* [What needs to be done]
In the records below, begin at the line containing "When YTaO4 (C2/c)" and end at the line containing "With LDA, we obtain for triclinic"; quote every line in that span exactly, including both boundary lines, and no others.

* [Dataset extract]
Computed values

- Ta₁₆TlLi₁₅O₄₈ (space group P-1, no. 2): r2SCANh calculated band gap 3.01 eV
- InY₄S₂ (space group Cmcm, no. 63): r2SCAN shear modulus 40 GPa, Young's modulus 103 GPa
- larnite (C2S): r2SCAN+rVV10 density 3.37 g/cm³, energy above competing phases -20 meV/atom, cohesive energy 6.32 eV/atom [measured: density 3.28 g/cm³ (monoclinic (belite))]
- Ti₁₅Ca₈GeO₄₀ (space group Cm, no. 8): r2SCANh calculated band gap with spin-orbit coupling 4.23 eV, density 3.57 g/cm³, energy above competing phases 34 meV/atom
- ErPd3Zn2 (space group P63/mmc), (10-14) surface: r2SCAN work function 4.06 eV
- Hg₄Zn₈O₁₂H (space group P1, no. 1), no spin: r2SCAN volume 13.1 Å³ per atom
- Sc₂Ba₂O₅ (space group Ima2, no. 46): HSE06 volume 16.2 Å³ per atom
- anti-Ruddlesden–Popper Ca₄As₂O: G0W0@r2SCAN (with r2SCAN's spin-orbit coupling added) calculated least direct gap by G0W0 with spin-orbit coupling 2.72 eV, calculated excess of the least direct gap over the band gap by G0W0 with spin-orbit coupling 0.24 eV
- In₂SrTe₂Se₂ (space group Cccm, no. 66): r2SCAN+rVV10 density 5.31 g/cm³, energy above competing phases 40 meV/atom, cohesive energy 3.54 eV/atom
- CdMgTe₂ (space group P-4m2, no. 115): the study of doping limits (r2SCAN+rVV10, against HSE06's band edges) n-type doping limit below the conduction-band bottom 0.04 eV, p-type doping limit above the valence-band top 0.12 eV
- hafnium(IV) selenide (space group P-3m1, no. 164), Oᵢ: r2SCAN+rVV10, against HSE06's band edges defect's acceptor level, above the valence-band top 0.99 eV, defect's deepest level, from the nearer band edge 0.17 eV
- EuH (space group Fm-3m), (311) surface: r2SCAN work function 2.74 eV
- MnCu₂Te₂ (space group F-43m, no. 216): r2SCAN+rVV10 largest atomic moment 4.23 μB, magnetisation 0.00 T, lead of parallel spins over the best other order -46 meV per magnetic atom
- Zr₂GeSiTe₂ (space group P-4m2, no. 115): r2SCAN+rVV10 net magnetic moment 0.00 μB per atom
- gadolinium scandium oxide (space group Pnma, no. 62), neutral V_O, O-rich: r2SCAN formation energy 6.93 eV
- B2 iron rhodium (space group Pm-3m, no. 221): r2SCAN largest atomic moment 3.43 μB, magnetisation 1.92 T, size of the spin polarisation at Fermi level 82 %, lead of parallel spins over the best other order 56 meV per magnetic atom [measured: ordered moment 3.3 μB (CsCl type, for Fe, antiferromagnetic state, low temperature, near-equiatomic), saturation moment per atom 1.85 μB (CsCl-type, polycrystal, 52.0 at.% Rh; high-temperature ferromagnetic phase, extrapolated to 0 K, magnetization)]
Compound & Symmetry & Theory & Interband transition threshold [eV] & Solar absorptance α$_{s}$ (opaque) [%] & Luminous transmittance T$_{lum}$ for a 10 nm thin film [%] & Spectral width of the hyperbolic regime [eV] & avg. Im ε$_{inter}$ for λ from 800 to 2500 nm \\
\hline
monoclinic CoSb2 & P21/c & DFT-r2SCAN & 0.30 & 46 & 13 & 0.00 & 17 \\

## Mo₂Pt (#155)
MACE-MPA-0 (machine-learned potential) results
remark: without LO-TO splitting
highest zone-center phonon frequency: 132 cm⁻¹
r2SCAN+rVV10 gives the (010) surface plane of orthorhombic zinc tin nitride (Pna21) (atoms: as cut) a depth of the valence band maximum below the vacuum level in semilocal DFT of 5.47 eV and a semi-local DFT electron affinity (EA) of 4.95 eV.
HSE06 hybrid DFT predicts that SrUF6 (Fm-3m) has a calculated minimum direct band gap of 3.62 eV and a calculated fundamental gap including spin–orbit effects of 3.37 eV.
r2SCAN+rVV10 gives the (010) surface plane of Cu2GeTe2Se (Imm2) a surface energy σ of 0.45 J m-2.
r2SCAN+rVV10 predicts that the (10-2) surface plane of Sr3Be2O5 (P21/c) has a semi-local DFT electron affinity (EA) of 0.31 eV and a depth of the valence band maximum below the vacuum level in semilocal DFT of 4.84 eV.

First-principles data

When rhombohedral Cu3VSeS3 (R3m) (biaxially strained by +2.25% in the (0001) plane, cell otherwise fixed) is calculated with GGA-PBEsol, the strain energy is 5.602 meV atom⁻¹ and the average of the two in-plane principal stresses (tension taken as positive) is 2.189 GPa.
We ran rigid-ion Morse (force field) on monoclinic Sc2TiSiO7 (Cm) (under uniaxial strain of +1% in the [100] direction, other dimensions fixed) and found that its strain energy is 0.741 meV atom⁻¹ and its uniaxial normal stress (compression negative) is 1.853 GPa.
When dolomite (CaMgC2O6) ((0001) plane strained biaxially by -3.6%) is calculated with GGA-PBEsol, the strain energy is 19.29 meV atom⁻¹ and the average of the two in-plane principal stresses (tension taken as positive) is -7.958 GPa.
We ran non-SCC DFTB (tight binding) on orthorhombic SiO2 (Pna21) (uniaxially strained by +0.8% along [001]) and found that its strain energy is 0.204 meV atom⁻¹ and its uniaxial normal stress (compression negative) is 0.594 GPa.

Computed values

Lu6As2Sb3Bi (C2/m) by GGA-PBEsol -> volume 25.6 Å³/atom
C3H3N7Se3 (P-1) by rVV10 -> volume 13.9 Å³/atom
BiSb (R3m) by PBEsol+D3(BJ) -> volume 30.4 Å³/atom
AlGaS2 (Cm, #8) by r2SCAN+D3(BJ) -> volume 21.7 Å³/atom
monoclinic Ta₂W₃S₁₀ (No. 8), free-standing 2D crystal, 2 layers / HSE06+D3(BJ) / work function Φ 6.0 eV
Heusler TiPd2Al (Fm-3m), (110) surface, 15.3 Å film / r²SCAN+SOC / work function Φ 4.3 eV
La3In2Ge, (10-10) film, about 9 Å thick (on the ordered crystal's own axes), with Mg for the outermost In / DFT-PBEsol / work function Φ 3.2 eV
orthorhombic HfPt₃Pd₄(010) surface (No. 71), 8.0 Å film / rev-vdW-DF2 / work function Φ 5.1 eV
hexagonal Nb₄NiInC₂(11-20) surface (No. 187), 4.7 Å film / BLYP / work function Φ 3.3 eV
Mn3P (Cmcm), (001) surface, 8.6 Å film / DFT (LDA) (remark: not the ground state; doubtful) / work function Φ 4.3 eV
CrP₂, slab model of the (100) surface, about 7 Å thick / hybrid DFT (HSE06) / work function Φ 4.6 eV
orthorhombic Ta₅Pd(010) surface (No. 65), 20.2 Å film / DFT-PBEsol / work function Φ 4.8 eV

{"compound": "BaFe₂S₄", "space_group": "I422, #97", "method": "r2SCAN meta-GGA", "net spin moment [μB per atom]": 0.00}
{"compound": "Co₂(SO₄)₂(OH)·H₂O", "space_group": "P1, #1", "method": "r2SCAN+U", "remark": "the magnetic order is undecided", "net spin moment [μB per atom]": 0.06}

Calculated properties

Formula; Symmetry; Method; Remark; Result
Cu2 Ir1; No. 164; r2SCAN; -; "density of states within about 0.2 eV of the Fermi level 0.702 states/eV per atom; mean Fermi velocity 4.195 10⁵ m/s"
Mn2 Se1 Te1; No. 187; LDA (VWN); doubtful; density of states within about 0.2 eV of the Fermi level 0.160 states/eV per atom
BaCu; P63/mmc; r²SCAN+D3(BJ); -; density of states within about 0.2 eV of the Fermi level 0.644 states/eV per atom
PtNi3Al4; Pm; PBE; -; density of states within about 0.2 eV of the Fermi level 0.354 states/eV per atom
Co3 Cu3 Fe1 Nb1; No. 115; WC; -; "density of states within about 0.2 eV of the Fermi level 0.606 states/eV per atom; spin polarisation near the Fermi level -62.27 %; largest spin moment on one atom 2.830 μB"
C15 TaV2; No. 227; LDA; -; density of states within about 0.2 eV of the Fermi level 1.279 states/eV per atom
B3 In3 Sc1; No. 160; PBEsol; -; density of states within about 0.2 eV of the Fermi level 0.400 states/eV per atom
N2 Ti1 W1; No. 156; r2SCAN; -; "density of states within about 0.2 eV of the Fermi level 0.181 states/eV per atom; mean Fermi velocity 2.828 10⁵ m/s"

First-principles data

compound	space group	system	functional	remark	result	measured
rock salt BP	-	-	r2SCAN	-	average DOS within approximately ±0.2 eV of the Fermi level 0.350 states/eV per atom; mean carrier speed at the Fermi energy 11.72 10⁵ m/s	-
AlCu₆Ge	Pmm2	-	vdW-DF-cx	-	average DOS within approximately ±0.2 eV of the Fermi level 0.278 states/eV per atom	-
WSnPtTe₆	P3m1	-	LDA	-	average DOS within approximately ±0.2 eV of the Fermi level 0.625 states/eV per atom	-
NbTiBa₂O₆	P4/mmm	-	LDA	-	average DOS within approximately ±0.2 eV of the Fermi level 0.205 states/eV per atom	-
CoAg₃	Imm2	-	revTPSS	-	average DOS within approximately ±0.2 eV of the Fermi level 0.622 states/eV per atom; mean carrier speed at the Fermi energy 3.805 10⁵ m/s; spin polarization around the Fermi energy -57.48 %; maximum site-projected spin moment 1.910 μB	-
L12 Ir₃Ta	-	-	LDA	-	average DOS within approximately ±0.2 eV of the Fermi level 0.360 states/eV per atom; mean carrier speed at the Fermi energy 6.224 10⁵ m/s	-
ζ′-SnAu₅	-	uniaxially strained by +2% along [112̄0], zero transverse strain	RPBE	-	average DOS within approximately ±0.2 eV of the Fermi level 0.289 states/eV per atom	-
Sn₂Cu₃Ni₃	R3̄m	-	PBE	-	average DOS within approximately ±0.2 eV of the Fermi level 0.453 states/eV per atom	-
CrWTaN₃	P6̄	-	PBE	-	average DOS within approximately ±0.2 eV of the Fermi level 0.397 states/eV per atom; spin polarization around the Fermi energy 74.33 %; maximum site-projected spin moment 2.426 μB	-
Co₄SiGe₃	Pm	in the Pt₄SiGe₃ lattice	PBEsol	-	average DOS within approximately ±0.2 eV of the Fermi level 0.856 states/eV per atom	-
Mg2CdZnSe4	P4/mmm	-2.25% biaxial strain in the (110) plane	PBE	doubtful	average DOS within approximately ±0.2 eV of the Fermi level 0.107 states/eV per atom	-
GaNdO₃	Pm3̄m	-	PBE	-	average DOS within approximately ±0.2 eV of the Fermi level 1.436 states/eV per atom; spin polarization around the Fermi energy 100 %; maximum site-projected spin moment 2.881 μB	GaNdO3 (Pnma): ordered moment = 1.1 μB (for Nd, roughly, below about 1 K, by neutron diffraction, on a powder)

...

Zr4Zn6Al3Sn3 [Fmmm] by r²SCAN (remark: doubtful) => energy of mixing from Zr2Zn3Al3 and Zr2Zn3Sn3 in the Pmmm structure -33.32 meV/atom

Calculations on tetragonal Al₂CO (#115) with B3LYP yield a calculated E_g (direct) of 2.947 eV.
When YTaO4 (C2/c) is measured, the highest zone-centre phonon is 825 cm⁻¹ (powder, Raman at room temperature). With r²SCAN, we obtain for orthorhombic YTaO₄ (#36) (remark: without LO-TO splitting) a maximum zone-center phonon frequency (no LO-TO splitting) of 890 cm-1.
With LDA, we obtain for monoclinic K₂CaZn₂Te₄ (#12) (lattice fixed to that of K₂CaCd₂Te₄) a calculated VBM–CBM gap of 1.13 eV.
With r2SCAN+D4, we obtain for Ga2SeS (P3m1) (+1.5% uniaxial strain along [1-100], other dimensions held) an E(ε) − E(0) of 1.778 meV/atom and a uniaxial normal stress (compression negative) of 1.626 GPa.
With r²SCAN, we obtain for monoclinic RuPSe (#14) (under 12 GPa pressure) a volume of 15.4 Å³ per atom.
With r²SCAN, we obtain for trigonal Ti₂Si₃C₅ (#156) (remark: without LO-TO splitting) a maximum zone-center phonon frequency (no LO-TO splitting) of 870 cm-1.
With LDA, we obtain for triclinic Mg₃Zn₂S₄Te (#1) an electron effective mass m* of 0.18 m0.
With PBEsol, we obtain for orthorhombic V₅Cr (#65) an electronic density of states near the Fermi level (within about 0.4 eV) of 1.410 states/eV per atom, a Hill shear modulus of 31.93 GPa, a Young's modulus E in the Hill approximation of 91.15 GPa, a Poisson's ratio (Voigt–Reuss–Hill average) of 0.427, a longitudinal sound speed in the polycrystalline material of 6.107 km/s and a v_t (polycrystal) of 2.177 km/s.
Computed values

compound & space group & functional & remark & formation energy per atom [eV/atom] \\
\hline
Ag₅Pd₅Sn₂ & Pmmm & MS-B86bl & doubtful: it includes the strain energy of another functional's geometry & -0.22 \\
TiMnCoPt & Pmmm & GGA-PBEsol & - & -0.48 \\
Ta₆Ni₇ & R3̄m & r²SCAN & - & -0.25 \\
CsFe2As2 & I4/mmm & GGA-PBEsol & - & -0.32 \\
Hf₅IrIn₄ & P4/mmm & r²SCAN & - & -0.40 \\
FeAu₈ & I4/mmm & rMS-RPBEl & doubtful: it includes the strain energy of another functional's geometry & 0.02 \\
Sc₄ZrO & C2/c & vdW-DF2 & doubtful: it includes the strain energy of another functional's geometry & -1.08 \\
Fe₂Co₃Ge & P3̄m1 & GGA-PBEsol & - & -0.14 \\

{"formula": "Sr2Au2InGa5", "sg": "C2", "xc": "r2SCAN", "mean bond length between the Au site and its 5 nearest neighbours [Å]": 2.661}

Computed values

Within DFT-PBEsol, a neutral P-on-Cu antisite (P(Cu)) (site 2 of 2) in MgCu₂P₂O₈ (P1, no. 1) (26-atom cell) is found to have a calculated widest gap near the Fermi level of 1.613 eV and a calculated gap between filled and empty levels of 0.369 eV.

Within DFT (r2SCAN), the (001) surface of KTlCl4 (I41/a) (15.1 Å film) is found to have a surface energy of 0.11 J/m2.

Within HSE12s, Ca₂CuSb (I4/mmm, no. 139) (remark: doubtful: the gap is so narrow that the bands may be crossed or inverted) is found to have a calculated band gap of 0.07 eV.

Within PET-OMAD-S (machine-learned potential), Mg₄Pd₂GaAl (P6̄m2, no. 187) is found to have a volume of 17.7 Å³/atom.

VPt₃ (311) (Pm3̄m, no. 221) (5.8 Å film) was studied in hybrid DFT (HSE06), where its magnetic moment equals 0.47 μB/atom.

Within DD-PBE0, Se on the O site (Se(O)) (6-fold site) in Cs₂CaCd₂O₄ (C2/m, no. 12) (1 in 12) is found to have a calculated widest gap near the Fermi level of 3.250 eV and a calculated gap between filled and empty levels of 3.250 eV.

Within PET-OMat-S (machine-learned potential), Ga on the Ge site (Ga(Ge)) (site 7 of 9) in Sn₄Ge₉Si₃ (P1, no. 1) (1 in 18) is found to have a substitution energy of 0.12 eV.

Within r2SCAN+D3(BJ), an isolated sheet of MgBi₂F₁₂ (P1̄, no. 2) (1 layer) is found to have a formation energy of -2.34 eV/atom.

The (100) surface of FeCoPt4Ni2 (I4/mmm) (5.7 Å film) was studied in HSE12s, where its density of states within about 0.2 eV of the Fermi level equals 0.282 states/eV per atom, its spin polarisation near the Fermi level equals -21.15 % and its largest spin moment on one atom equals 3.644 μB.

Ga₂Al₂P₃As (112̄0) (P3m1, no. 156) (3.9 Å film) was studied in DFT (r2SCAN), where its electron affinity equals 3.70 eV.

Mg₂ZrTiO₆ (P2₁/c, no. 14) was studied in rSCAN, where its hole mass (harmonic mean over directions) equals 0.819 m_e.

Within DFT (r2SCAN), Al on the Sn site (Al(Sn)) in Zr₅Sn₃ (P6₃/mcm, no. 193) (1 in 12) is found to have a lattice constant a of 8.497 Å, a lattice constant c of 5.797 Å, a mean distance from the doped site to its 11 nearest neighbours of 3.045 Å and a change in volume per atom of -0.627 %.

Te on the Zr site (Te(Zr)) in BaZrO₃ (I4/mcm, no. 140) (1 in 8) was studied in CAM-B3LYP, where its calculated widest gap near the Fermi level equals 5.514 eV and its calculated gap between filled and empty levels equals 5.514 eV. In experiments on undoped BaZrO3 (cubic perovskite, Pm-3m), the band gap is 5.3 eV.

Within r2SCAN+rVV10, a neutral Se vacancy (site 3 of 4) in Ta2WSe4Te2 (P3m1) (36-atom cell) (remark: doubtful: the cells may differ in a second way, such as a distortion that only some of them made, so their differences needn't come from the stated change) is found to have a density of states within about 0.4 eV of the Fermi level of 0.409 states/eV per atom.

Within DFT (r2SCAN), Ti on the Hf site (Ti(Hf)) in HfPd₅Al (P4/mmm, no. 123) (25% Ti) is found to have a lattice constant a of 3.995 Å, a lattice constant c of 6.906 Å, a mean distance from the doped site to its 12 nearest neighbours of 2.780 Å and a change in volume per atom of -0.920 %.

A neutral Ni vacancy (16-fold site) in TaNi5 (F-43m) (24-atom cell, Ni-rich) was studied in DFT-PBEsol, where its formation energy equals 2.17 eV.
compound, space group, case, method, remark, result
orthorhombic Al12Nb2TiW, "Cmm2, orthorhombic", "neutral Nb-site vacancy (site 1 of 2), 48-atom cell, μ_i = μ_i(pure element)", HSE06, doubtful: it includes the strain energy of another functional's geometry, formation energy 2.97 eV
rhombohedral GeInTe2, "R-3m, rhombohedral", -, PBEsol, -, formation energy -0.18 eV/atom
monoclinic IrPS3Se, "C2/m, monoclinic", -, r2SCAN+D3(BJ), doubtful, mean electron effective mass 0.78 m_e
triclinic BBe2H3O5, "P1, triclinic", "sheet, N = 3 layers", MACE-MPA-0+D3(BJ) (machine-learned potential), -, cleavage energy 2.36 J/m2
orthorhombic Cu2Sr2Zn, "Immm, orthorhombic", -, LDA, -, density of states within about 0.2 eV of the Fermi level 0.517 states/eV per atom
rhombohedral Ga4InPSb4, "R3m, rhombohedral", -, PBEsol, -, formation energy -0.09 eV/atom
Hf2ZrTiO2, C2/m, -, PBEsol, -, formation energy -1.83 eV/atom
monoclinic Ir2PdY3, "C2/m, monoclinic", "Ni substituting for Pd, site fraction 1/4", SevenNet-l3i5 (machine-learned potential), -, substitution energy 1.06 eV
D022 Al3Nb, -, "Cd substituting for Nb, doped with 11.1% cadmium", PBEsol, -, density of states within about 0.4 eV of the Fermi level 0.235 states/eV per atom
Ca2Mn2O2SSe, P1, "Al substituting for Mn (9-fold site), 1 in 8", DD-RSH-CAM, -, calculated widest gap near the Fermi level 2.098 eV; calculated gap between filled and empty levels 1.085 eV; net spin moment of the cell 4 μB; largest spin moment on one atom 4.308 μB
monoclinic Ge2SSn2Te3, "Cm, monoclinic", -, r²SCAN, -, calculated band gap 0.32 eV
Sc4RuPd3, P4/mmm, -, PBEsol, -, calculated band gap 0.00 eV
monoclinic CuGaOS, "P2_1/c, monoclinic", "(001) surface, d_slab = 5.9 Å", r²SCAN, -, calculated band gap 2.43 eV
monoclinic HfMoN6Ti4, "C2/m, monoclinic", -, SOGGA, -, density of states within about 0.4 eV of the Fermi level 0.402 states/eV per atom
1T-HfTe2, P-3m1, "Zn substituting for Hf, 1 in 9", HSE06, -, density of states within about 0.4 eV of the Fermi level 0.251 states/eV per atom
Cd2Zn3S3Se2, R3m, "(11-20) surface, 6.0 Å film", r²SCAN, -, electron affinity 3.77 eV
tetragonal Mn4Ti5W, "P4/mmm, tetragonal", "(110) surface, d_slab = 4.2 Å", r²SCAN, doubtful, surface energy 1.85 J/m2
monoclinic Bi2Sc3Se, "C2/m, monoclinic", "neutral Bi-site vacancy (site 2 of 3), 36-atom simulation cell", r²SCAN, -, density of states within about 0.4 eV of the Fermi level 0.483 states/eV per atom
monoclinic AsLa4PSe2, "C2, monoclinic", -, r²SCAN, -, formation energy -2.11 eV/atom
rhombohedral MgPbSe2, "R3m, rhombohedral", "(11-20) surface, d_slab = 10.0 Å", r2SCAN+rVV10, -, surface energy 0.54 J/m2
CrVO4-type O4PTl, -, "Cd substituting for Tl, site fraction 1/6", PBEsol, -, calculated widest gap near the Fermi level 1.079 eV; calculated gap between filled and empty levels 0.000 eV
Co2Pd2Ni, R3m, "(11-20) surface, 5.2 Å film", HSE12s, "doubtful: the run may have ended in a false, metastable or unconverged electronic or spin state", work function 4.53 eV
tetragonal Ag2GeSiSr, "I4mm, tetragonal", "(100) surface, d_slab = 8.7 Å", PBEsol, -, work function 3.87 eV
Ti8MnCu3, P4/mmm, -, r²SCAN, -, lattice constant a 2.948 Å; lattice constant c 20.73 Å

* [Task result]
When YTaO4 (C2/c) is measured, the highest zone-centre phonon is 825 cm⁻¹ (powder, Raman at room temperature). With r²SCAN, we obtain for orthorhombic YTaO₄ (#36) (remark: without LO-TO splitting) a maximum zone-center phonon frequency (no LO-TO splitting) of 890 cm-1.
With LDA, we obtain for monoclinic K₂CaZn₂Te₄ (#12) (lattice fixed to that of K₂CaCd₂Te₄) a calculated VBM–CBM gap of 1.13 eV.
With r2SCAN+D4, we obtain for Ga2SeS (P3m1) (+1.5% uniaxial strain along [1-100], other dimensions held) an E(ε) − E(0) of 1.778 meV/atom and a uniaxial normal stress (compression negative) of 1.626 GPa.
With r²SCAN, we obtain for monoclinic RuPSe (#14) (under 12 GPa pressure) a volume of 15.4 Å³ per atom.
With r²SCAN, we obtain for trigonal Ti₂Si₃C₅ (#156) (remark: without LO-TO splitting) a maximum zone-center phonon frequency (no LO-TO splitting) of 870 cm-1.
With LDA, we obtain for triclinic Mg₃Zn₂S₄Te (#1) an electron effective mass m* of 0.18 m0.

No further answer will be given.